Give the number of lines below with "plane" in them, leaving out anything else.

*** Opening of Data to examine ***

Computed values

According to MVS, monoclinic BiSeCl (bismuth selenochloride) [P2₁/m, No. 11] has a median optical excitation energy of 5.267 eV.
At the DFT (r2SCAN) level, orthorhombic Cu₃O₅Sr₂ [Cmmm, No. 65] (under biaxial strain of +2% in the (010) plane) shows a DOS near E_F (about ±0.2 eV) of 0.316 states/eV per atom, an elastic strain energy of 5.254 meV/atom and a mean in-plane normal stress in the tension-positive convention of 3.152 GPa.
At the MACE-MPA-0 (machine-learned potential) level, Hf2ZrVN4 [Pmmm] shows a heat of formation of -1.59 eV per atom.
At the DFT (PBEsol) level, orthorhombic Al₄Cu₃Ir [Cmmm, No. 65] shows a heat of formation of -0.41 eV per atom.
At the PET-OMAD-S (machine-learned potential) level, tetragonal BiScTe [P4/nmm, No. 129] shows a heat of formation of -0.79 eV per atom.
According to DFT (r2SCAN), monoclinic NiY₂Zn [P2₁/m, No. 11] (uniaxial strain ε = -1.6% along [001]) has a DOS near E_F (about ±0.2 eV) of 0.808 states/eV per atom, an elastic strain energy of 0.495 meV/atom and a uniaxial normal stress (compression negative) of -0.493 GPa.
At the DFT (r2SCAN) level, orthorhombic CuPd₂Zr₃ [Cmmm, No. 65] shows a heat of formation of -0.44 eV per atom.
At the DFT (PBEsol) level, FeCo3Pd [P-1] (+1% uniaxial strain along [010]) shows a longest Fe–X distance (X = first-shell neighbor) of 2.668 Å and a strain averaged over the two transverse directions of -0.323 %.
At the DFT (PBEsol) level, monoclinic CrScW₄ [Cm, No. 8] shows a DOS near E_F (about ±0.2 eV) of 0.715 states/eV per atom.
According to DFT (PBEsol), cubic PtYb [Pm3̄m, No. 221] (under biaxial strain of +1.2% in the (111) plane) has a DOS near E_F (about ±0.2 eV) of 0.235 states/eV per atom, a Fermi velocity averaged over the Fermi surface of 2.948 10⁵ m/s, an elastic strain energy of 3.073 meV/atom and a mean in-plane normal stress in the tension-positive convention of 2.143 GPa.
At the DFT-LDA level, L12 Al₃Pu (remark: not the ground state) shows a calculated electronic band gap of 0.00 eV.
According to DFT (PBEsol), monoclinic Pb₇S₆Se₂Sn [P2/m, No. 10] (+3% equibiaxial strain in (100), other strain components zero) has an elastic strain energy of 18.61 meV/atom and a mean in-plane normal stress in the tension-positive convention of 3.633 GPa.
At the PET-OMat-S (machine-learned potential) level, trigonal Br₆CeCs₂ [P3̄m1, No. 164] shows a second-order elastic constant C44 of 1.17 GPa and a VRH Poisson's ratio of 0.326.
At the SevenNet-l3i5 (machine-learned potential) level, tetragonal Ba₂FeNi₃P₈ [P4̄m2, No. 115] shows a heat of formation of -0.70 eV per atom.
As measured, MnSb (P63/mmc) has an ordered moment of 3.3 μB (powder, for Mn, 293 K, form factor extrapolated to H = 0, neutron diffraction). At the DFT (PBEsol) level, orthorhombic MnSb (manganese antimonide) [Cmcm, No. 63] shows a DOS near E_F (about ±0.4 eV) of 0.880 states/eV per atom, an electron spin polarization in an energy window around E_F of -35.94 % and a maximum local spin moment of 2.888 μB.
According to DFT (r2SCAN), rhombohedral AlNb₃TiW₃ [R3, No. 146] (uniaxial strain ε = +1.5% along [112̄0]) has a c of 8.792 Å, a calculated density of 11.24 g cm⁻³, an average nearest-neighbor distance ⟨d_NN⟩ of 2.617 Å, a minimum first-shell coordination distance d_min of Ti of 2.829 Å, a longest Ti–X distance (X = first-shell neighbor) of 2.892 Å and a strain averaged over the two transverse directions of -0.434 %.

*** Close of Data to examine ***
*** Opening of Data to examine ***

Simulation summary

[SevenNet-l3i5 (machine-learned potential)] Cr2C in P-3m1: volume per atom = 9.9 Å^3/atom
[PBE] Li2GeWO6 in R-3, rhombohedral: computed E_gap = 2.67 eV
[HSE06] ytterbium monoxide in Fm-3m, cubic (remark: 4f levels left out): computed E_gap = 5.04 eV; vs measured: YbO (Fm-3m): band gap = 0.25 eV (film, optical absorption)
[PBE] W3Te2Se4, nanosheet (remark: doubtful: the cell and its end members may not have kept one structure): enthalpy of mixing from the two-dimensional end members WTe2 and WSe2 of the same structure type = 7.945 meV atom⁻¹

*** Close of Data to examine ***

Output for this task: 3